*TEXT:*
┄┄┄┄┄┄

Sir Geoffrey was unequivocal and offered this question for dissemination: Regardless of his unfavorable opinion of Ms. Hartmann and some of her statements, he wondered whether it was a wise option for the Tribunal from the perspective of legality, financial priority or political perception. (Some had tried to link Sir Geoffrey to the charges initiated against Ms. Hartmann, but he was clear to the contrary. And, there is at least some reason to believe that Sir Geoffrey may be as much a target of potential intimidation as possible source). As we wondered whether the charging of Ms. Hartmann was intended or would have a muffling effect on critics or perhaps those who implicate big powers or their officials in duplicity or complicity. Sir Geoffrey was undeterred and firmly indicated his resolve to initiate a more comprehensive review or inquest regarding yet unresolved questions, including Srebrenica and non-apprehension of war crimes suspects. PROTECTING "NATIONAL SECURITY"
The ICTY has acted to protect sources, from witnesses to intelligence, in the execution of investigations and cases. The Tribunal has neither an elaborate intelligence gathering capacity nor ability to actually execute arrest or even search warrants. From personal interaction, I am convinced that the Tribunal has experienced and more than capable investigative and prosecution staff. Nonetheless, their efforts frequently are dependent upon cooperation with big powers, and some such staff had been effectively appointed and salaried by home states rather than ICTY. Clearly "big powers" have legitimate reason to demand and defend confidentiality. Still, how can the Tribunal insure that it is not being fed selective or false evidence? More to the point, how can the Tribunal and global public be assured that evidence of duplicity or complicity of the "big powers" is not the information that is the subject of confidentiality actions. It is troubling that Belgrade, whose highest political and military leaders have been the subject of prosecution, has been so far successful in convincing the Tribunal to maintain confidentiality regarding evidence on institutional as well as personal culpability. Evidence regarding Belgrade's direct culpability for genocide that was available to the ICTY was not allowed to be made available, by request of the Serbian government, to the International Court of Justice, ICJ, hearing Bosnia & Herzegovina's genocide claim against Serbia & Montenegro. If Belgrade was successful in demanding such confidentiality that prevented the ICJ from reviewing the evidence on a case before it, then it is reasonable to ask what other big powers and officials have such capacity to muffle evidence and information. Here, it is not entirely clear what party has been injured by Hartmann's alleged offense, except perhaps the reputation of the ICTY itself. (The purportedly culpable disclosures were made after the Milosevic case was terminated and the defendant had died). The ICTY though did not even charge that Hartmann's culpable statements were false. METHODOLOGY OF TRANSPARENCY
Regardless of the outcome of the Hartmann prosecution, both the citizens of the “ex-Yugoslav” region and the interested global audience does need to understand better what is the methodology that will assure transparency regarding proceedings. Further, when the ICTY is finally closed and no Court Judges are presiding, who will make decisions regarding release of reports, testimony and evidence of concluded processes, as well as those where no action was pursued? It is not entirely comforting that such decisions for transparency or posterity will be made by political institutions or officials of big powers, especially with possible conflicts of interest.

┄┄┄┄┄┄

*WHAT YOU ARE ASKED TO DO:* List every different expression that appears inside quotation marks in the text on the ICTY and the Hartmann prosecution, giving each one only once.

*PROVIDED MATERIAL:*
┄┄┄┄┄┄

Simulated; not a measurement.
{"material": "TaC on SiGe(110)", "family": "metallic compounds on silicon and germanium", "design": {"semiconductor": "SiGe", "face": "(110)", "contact": "TaC"}, "name": "TaC on SiGe(110)", "semiconductor": "SiGe", "semiconductor_face": "(110)", "contact": "TaC", "contact_structure": "rock salt", "contact_space_group": "Fm-3m", "spin": "none, so any magnetic order is left out", "terminating_element": null, "segregated_element": null, "method": "Periodic cells of alternating semiconductor and contact, each with two interfaces and its own orientation of the contact, which takes the strain. The learned potential PET-MAD chose each cell's endings and arrangement. Our DFT code then relaxed all but the semiconductor's middle in r²SCAN (PAW, 480 eV). A barrier joins r²SCAN's Fermi level to the bulk's HSE06 band edges through the electrostatic potential in that middle, with spin–orbit coupling in the valence edge. It and the interface energy are means of the cell's two interfaces. The interface energy is against the bulk semiconductor and the strained contact, whose strain energy is the learned potential's, at the chemical potentials given, which are in the middle of any range that is left free, and against the pure element for any added atoms. That with no reservoir has each cell at the potentials that favour it least, of those that the two crystals allow. A relaxation has settled once its forces are under 0.12 eV/Å and the next step promises under 0.03 eV, or once they are under 0.35 eV/Å and two steps have gained under 0.03 eV.", "check_against_measurements": {"summary": "This method failed its comparison with measurements on such contacts. Against published barriers of 12 compound contacts on Si and Ge, half of them sputtered nitrides and most with one reading, it was 0.30 eV off (root mean square). The difference between two contacts was 0.36 eV off, which is worse than the 0.26 eV of predicting none, and had the right sign in only 7 of 18 pairs that differ by 0.2 eV or more. Three of the nitrides, including the worst miss, had an amorphous layer at the interface, which the calculation lacks, but it fails without them too. SiGe and interface energies are unchecked. So these values are this method's, and aren't known to be a real contact's.", "properties": {}}, "notes": ["every interface is clean and at 0 K; the search lets the outer 3 to 4 Å of each crystal mix, which for a reactive metal can take up most or all of the contact, as that may be only 11 Å thick", "the search is short and can miss the lowest arrangement, and the barriers have no image lowering or band bending", "the k-mesh is shifted to leave out the zone's centre, so states at a band's very edge aren't sampled; a negative barrier means that the Fermi level lies in the band, and its size is rough", "VASP supplied the band edges' small steps from the k-mesh to the true extrema, and the spin–orbit shift", "SiGe is an ordered crystal, which stands for the alloy with equal parts"], "electron_barrier_eV": 0.62, "hole_barrier_eV": 0.42, "hse06_band_gap_eV": 1.03, "interface_energy_J_per_m2": 1.09, "interface_energy_with_no_reservoir_J_per_m2": 1.86, "values_are": "means over the cells", "cells_without_a_result": 0, "barrier_standard_error_eV": 0.18, "barrier_standard_error_is": "from these cells' scatter", "chemical_potentials_against_the_elements_eV": {"Si": 0.01, "Ge": 0.01, "Ta": -0.74, "C": -0.74}, "cells": [{"contact_face": "(111)", "contact_strains_percent": [1.5, -0.6], "area_angstrom2": 87.0, "formula": "C50Ge51Si48Ta60", "electron_barrier_eV": 0.44, "hole_barrier_eV":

┄┄┄┄┄┄

*TASK SOLUTION:*
- NATIONAL SECURITY
- big powers
- ex-Yugoslav